Problem to solve =
Take each line from the material below that includes the string "atom" and copy it.

Provided entries =
.....

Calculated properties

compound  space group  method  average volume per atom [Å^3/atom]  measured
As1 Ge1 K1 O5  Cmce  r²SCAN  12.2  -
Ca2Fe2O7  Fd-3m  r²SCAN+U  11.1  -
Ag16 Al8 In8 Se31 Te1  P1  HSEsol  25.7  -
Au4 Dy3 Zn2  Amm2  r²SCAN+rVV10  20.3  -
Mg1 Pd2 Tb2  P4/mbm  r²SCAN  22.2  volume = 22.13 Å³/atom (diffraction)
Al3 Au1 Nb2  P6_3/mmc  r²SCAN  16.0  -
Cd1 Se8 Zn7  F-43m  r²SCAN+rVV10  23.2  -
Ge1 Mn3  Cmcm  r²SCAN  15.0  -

.....

Reply =
compound  space group  method  average volume per atom [Å^3/atom]  measured
Mg1 Pd2 Tb2  P4/mbm  r²SCAN  22.2  volume = 22.13 Å³/atom (diffraction)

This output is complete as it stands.